This, then, is Hunger Games territory. Unlike the Katniss Everdeen-fronted series, though, the losers here have the option of returning to the Inland, alive if barely so. No matter. Death will visit nevertheless and the eight-episode format allows each task to be drawn out until the very final stretch of the psychological evil underpinning The Process has been unleashed.


Joao Miguel stars as Ezequiel, the charismatic and megalomaniacal conductor of The Process, whose apathy to the suffering of the participants blinds him to an unfolding tragedy at home. In one task, he keeps a bunch of young men and women – The Process admits 20-year-olds – cooped up inside a warehouse without food and water until they revolt – not against The Process but one another. It’s a harrowing episode made worse by its amoral presentation of the events unfolding on the screen.

Michele (Bianca Comparato) is one of those participants. She belongs to the Cause, a ragtag bunch that comes together to take down The Process and all that it represents – elitism, the illusion of choice, and savagery. She has her reasons for hating The Process and especially Ezequiel, but in the timeless tradition of all morality tales, must not peek so deep into the abyss that the abyss stares back at her.

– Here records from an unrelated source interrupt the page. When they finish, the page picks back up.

First-principles data

We ran DFT-HSE06 on SrGa2Sb2O7 [R32] and found that its theoretical smallest valence-to-conduction band separation at the same k-point is 4.60 eV.
When sodium magnesium cadmium phosphide (Na2MgCdP2) [Ibam] is calculated with r²SCAN+rVV10, the theoretical smallest valence-to-conduction band separation at the same k-point is 1.44 eV.
When Pb2(BO3)I [P321] is calculated with DFT-HSE06, the theoretical smallest valence-to-conduction band separation at the same k-point is 4.04 eV.
When lutetium carbide (Lu4C3) [I-43d] is calculated with DFT-HSE06, the theoretical smallest valence-to-conduction band separation at the same k-point is 1.27 eV and the crystallographic density D_x is 10.94 g/cc.
We ran DFT-HSE06 on calcium indium tin hydride (CaInSnH) [P3m1] and found that its theoretical smallest valence-to-conduction band separation at the same k-point is 1.52 eV.
When LiAlSiS4 [I-4] is calculated with DFT-HSE06, the theoretical smallest valence-to-conduction band separation at the same k-point is 4.68 eV.
We ran DFT-HSE06 on cesium gallium oxide (CsGaO2) [I-42d] and found that its theoretical smallest valence-to-conduction band separation at the same k-point is 4.95 eV.
When zinc telluride (Zn4Te5) [C2] is calculated with DFT-HSE06, the theoretical smallest valence-to-conduction band separation at the same k-point is 2.22 eV.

DFT results

| Compound | Space group | Case | Method | Remark | Result | measured |
|---|---|---|---|---|---|---|
| C2SiTa | P63mc, #186 | (0001) in-plane biaxial strain of +0.75% | PBEsol | - | density of states within about 0.2 eV of the Fermi level 0.349 states/eV per atom; energy relative to the unstrained cell 1.382 meV/atom; mean in-plane stress, positive in tension 3.099 GPa | - |
| CoCuNi2 | C2/m, #12 | (001) in-plane biaxial strain of +2% | r2SCAN | - | density of states within about 0.2 eV of the Fermi level 0.874 states/eV per atom; mean Fermi velocity 3.206 10⁵ m/s; spin polarisation near the Fermi level -65.66 %; largest spin moment on one atom 1.889 μB | - |
| CuO | P42/mmc, #131 | using the AgO cell parameters | PBEsol | - | density of states within about 0.2 eV of the Fermi level 0.615 states/eV per atom; mean Fermi velocity 2.799 10⁵ m/s | - |
| AlBi4Ga3 | R3m, #160 | - | LAK | - | density of states within about 0.2 eV of the Fermi level 0.035 states/eV per atom | - |
| WC-type CV | - | - | LDA | - | density of states within about 0.2 eV of the Fermi level 1.113 states/eV per atom; mean Fermi velocity 2.506 10⁵ m/s; largest spin moment on one atom 0.000 μB | - |
| Cl2N2SbV | - | isolated sheet, in-plane εxx = εyy = -1.6% | LDA | - | density of states within about 0.2 eV of the Fermi level 0.404 states/eV per atom | - |
| NbS4W | P-6m2, #187 | - | LDA | - | density of states within about 0.2 eV of the Fermi level 0.423 states/eV per atom | - |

The show is based off a 2011 web series created by Pedro Aguilera, and executive produced by cinematographer Cesar Charlon (City of God, The Constant Gardener). The cast consists entirely of Brazilian actors. Michel Gomes plays Fernando, a wheelchair-bound participant whose humanity is a beacon in the oncoming darkness. Rodolfo Valente plays Rafael, a striking young man whose success in The Process hides disturbing truths about his past. Finally, there is Vaneza Oliveira who, as the enterprising Joana, brings an admirable ruthlessness to her character.

What works in the series’s favour is the elaborate backgrounds bestowed on the characters, even Ezequiel, whose past forces itself messily into his elaborate game plan. The Council, peopled by seniors on the Offshore, has deputed Aline (the stunning Viviane Porto) to probe allegations of misconduct against him and the two will come to indulge in a cat-and-mouse game that mirrors The Process in its naked ambition.

This is the first season of 3% and it ends on a suitably unsettled note to merit another block of episodes. The series, which was made available globally on November 25, has garnered rave reviews. This should give hope to other local properties in which Netflix in investing, including India, where an Anurag Kashyap-led adaptation of Vikram Chandra’s Sacred Games is in the offing.